For a long time, I wanted to do a post here on Louise Riofrio’s cosmology, because it was part of Sheppeard’s synthesis, but I felt I couldn’t do it justice. It’s a varying speed-of-light cosmology, in which there is no dark energy or accelerating expansion; light is just slowing down, because of the mass of the universe, according to the formula “GM=tc3.

But I could never quite grasp the logic whereby the density fractions were being predicted, and that was the big empirical claim to success. I also thought I saw a similarity to the Milne universe, but again, I never quite got it clear in my own head.

Much later I came to understand that the model was empirically problematic, because dark matter and dark energy density fractions evolve with time, so any numerology based on present-day observations is just picking out one moment in the history of the universe. It remains possible that the present-day values are special, e.g. perhaps they are the asymptotic values. One should also bear in mind that for Sheppeard, Riofrio’s handful of equations are a classical ansatz to be derived from a theory of quantum gravity.

The Planck satellite has in any case given us new values for the density fractions, that are no longer close to Riofrio’s numbers, so it’s an open question as to whether Riofrio’s ideas are still part of Sheppeard’s thinking. However, Sheppeard continues to champion another item of astrophysical numerology, which I believe was co-discovered by her collaborator Graham Dungworth – that the temperature of the cosmic microwave background equals the rest mass of a certain “mirror neutrino”, as predicted by a version of Brannen’s formula for Koide mass triplets.

This would be even more “problematic” than Riofrio’s numbers. The CMB temperature varies with the expansion, but that’s not fatal to the idea; quintessence models show that it’s possible to have mirror neutrino masses evolving with the size of the universe. The real difficulty lies in explaining the connection between CMB photons and mirror neutrinos at the level of particle physics and cosmic history.
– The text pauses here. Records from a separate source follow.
Simulation summary

Crystal & Space group & Case & Theory & Remark & Result & lab value \\
\hline
Na$_2$Zn$_3$Te$_4$ & P$\bar{4}$3m & - & LDA & - & lattice parameter a 6.346 Å; ρ 4.889 g/cm^3; mean distance to the closest neighbouring atom 2.732 Å; minimum distance from Na to its nearest neighbors 2.720 Å; maximum distance from Na to its first-shell neighbors 2.776 Å & - \\
Ta$_2$W$_2$Ge$_3$Si$_5$ & Pm & +2.4% uniaxial strain along [001] & r2SCAN & - & atomic volume 14.8 Å³/atom & - \\
Ag$_2$AuSn & Pmmn & - & PBE & - & electronic DOS in a window of about ±0.2 eV centered on the Fermi energy 0.291 states/eV per atom & - \\
tin(IV) oxide & P6$_3$/mmc & - & PBE & doubtful & directional harmonic mean hole mass ⟨1/m$_h$*⟩⁻¹ 3.490 m₀ & - \\
Ga$_2$Al$_3$P$_4$As & R3m & - & revTPSS & - & electron effective mass m* 0.33 m₀ & - \\
Ge$_2$Ga$_2$Te$_5$ & P$\bar{3}$m1 & - & LDA & - & E$_f$ -0.13 eV atom⁻¹ & - \\
SnSi7C8 & Cm & - & LDA & - & atomic volume 10.7 Å³/atom & - \\
GaAlNP & R3m & - & PET-MAD-S 1.6 (machine-learned potential) & - & atomic volume 15.5 Å³/atom & - \\
Cd$_3$HgZn$_2$Te$_6$ & P3m1 & at 4.5 GPa & HSE06@PBE & - & calculated band gap 1.28 eV & - \\
BiSbSeTe$_2$ & - & two-dimensional (2D) nanosheet, +1.5% biaxial strain in its plane & WC & - & E$_{strain}$ 3.601 meV atom⁻¹; mean in-plane 2D stress (positive = tensile) 1.163 N/m & - \\
Pb$_4$SnS$_5$ & Immm & - & r2SCAN & doubtful & electron effective mass m* 0.15 m₀ & - \\
lithium aluminum tetrabromide & Cmmm & - & PBE+D3(BJ) & without LO-TO splitting & highest-frequency Γ mode without LO–TO splitting 356 cm⁻¹ & - \\
cobalt monoselenide & Cmcm & - & PBE & - & atomic volume 14.8 Å³/atom & CoSe (P63/mmc): volume = 15.12 Å³/atom (diffraction) \\
diamond cubic Si & Fd-3m & - & PBE & - & mean high-frequency relative permittivity 12.99; orientationally averaged refractive index in the long-wavelength limit 3.605; birefringence Δn (n$_e$ − n$_o$) 0.000 & electronic permittivity = 11.9 (300 K), refractive index = 3.45 (300 K) \\
Cs$_2$IBr & R$\bar{3}$m & - & PBE0@PBE & - & calculated E$_g$^dir 5.564 eV & - \\
Sc2NBr3 & Ibam & at 3 GPa & WC & - & electron effective mass m* 1.56 m₀ & - \\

One normally supposes that the CMB photons are simply photons which decoupled from the primordial plasma, once it had thinned out enough for neutral atoms to form, and which, ever since that time, have been travelling without scattering again. Neutrinos, mirror or otherwise, feature nowhere in this story, and yet they ought to, if the posited relationship is supposed to be real. Either the mirror neutrino ought to play a role in photon decoupling, or a completely different origin must be ascribed to the CMB photons, one with room for the mirror neutrinos to play a role. (Or the connection is spurious, which is what I think; but the ideas are still interesting to play with.)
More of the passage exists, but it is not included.